Market insight 7 Sep

AUD/USD Australia's economy has maintained growing momentum in the three months to June, driven by strong demand for exports of goods and services. It means strong momentum even in the face of twelve interest rate increases. The outcome will enhance the RBA's confidence that it can achieve a soft landing for the economy while cooling inflation. However, Australia's economic expansion is likely to weaken from now on. We can see AUD/USD was hard to make breakthrough, there is growing uncertainty about the economic prospect for the Asian region; in addition, Australian households are already facing financial constraints. Moving average system is playing resistance role to limit underlying rebound, so the sell limit could be set below 48 hours moving average on H4 chart. GBP/USD Service providers found a reversal in customer spending in August because of rising borrowing cost, weakening business confidence and strained household finances. After a modest recovery over the past six months, services companies are now clearly feeling the impact of high interest rates on customer demand. On the other hand, concerning about the business environment also held back spending in August, firms indicate that slowing UK economic growth and high inflation will pressure on the business prospect. As we mentioned before, GBP/USD was still affected by 48 hours moving average which is resistance to restrict price rebound. On the other hand, MACD double line is expanding under zero axis on H4 chart, it means sufficient downward momentum. Therefore, the sell limit could be arranged along 12 hours moving average, stop loss must be compulsory.

**INSTRUCTIONS TO FOLLOW:** In the market insight, what drove the growth of Australia's economy in the three months to June?

**DATA SHOWN:**

First-principles data

## V16SiC4 (space group C2/m, No. 12), neutral vanadium monovacancy (site 3 of 6), 42-atom cell
HSE12 results
density of states within about 0.4 eV of the Fermi level: 0.411 states/eV per atom

## Y2InSn2 (space group P4/mbm, No. 127), neutral antisite Y on the In sublattice, 30-atom cell
GAM results
density of states within about 0.4 eV of the Fermi level: 0.619 states/eV per atom

## VFe5Pd2 (space group I4/mmm)
DFT (PBEsol) results
remark: doubtful
density of states within about 0.4 eV of the Fermi level: 0.891 states/eV per atom
spin polarisation near the Fermi level: -46.15 %
largest spin moment on one atom: 2.331 μB

## Pd5Ni (space group C2/m)
DFT (PBEsol) results
density of states within about 0.4 eV of the Fermi level: 1.546 states/eV per atom
spin polarisation near the Fermi level: -35.82 %
shear modulus (Hill average): 67.26 GPa
Young's modulus (Hill average): 181.8 GPa
largest spin moment on one atom: 0.972 μB
Poisson's ratio (Hill average): 0.351

## Fe2Si (space group P-3m1), Sb substituting for Si, 25% Sb
r2SCAN+rVV10 results
density of states within about 0.4 eV of the Fermi level: 0.630 states/eV per atom
spin polarisation near the Fermi level: -42.08 %
net spin moment of the cell: 16.9 μB
largest spin moment on one atom: 2.827 μB

## PdAgF6 (space group P-1, No. 2)
SOGGA results
remark: doubtful: the average over energy may be far from the value at the Fermi level itself, and can even change the other way
density of states within about 0.4 eV of the Fermi level: 0.571 states/eV per atom

## Ni4Cu3Zn (space group I4/mmm, No. 139), In-for-Zn substitution, 1 in 4
r2SCAN+SOC results
density of states within about 0.4 eV of the Fermi level: 1.092 states/eV per atom

## ScNi4Ga (space group F-43m, No. 216), Au-for-Ni substitution, 1 in 16
hybrid DFT (HSE06) results
density of states within about 0.4 eV of the Fermi level: 0.514 states/eV per atom

## PdCuAl2 (space group Fm-3m, No. 225), Au-for-Pd substitution, 1 in 8
HSE12 results
density of states within about 0.4 eV of the Fermi level: 0.160 states/eV per atom

## Ba3In2BiSb3 (space group Cm, No. 8)
DFT (PBEsol) results
density of states within about 0.4 eV of the Fermi level: 0.276 states/eV per atom
energy of mixing from Ba3In2Bi4 and Ba3In2Sb4 in the C2/m structure: 0.377 meV/atom

## 4Ha-TaSe2, Sb-for-Se substitution (site 3 of 4), 1 in 24
DFT (LDA) results
density of states within about 0.4 eV of the Fermi level: 0.695 states/eV per atom

## TiTa2W3 (space group P4/mmm), Mo substituting for Ta, 1 in 8
DFT (PBEsol) results
density of states within about 0.4 eV of the Fermi level: 0.966 states/eV per atom

## CaAl4 (space group I4/mmm, No. 139), Cd-for-Ca substitution, 1 in 9
hybrid DFT (HSE06) results
density of states within about 0.4 eV of the Fermi level: 0.278 states/eV per atom

## Ta4Se3S3 (space group Pm, No. 6)
DFT (r2SCAN) results
density of states within about 0.4 eV of the Fermi level: 0.397 states/eV per atom
shear modulus (Hill average): 50.49 GPa
Young's modulus (Hill average): 125.9 GPa
Poisson's ratio (Hill average): 0.247
longitudinal speed of sound in a polycrystal: 4.043 km/s
transverse speed of sound in a polycrystal: 2.345 km/s

## ZrZn3 (space group P63/mmc, No. 194)
r2SCAN+SOC results
density of states within about 0.4 eV of the Fermi level: 0.372 states/eV per atom

## Y4ZnC2Bi (space group P-6m2, No. 187), Zr-for-Y substitution (site 2 of 2), 1 in 16
DFT (PBEsol) results
density of states within about 0.4 eV of the Fermi level: 0.633 states/eV per atom

## Pt2B (space group Fddd, No. 70), neutral Pt monovacancy, 24-atom cell
DFT (r2SCAN) results
density of states within about 0.4 eV of the Fermi level: 0.268 states/eV per atom

## Gd4Sb3 (space group I-43d), Zr substituting for Gd, 1 in 16
DFT (r2SCAN) results
density of states within about 0.4 eV of the Fermi level: 0.522 states/eV per atom
spin polarisation near the Fermi level: 12.99 %
net spin moment of the cell: 117.6 μB
largest spin moment on one atom: 7.067 μB

## Au8CuSn2 (space group Immm, No. 71)
DFT (r2SCAN) results
density of states within about 0.4 eV of the Fermi level: 0.296 states/eV per atom

## Sn4Si12C4Ge11P (space group Cm, No. 8)
mBEEF results
density of states within about 0.4 eV of the Fermi level: 0.095 states/eV per atom

## LaRu2Sb2 (space group Cmme)
hybrid DFT (HSE06) results
density of states within about 0.4 eV of the Fermi level: 0.458 states/eV per atom

## SrIn6Ga2 (space group P4/mmm, No. 123)
r2SCAN+SOC results
density of states within about 0.4 eV of the Fermi level: 0.406 states/eV per atom

## TiPt2S5Se (space group P3m1, No. 156), P-for-Se substitution, 1 in 4
rVV10 results
density of states within about 0.4 eV of the Fermi level: 0.162 states/eV per atom

## Co5Ni3Si4 (space group Pm), As substituting for Si (site 4 of 4), 1 in 8
hybrid DFT (HSE06) results
density of states within about 0.4 eV of the Fermi level: 0.368 states/eV per atom

## FeCoP4 (space group P2/m)
HISS results
density of states within about 0.4 eV of the Fermi level: 0.070 states/eV per atom
spin polarisation near the Fermi level: 49.36 %
largest spin moment on one atom: 0.725 μB

## ScMn6Ge6 (space group P6/mmm, No. 191), As-for-Ge substitution (site 3 of 3), 1 in 18
DFT (PBEsol) results
density of states within about 0.4 eV of the Fermi level: 0.579 states/eV per atom
spin polarisation near the Fermi level: 9.80 %
net spin moment of the cell: 33.06 μB
largest spin moment on one atom: 1.985 μB

## TiIr4Zn2Ga (space group P4/mmm), neutral Ti vacancy, 32-atom cell
DFT (PBEsol) results
density of states within about 0.4 eV of the Fermi level: 0.392 states/eV per atom

## Hf2Ta3VC6 (space group P3m1, No. 156), neutral Ta monovacancy (site 2 of 3), 48-atom cell
hybrid DFT (HSE06) results
density of states within about 0.4 eV of the Fermi level: 0.198 states/eV per atom

## Ni3Al3Ga (space group R-3m, No. 166)
DFT (r2SCAN) results
density of states within about 0.4 eV of the Fermi level: 0.423 states/eV per atom

## Sr5Si2As (space group I4/mcm)
MS-PBEl results
density of states within about 0.4 eV of the Fermi level: 0.299 states/eV per atom

## Ta3NbNi4 (space group I4mm, No. 107)
DFT (r2SCAN) results
density of states within about 0.4 eV of the Fermi level: 0.536 states/eV per atom
shear modulus (Hill average): 83.92 GPa
Young's modulus (Hill average): 223.6 GPa
energy of mixing from TaNi and NbNi in the P4/nmm structure: 0.389 meV/atom
Poisson's ratio (Hill average): 0.332
longitudinal speed of sound in a polycrystal: 5.138 km/s

## TiAg3Zn12 (space group P4/mmm, No. 123)
WC results
density of states within about 0.4 eV of the Fermi level: 0.335 states/eV per atom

**EXERCISE OUTPUT:** Strong demand for exports of goods and services.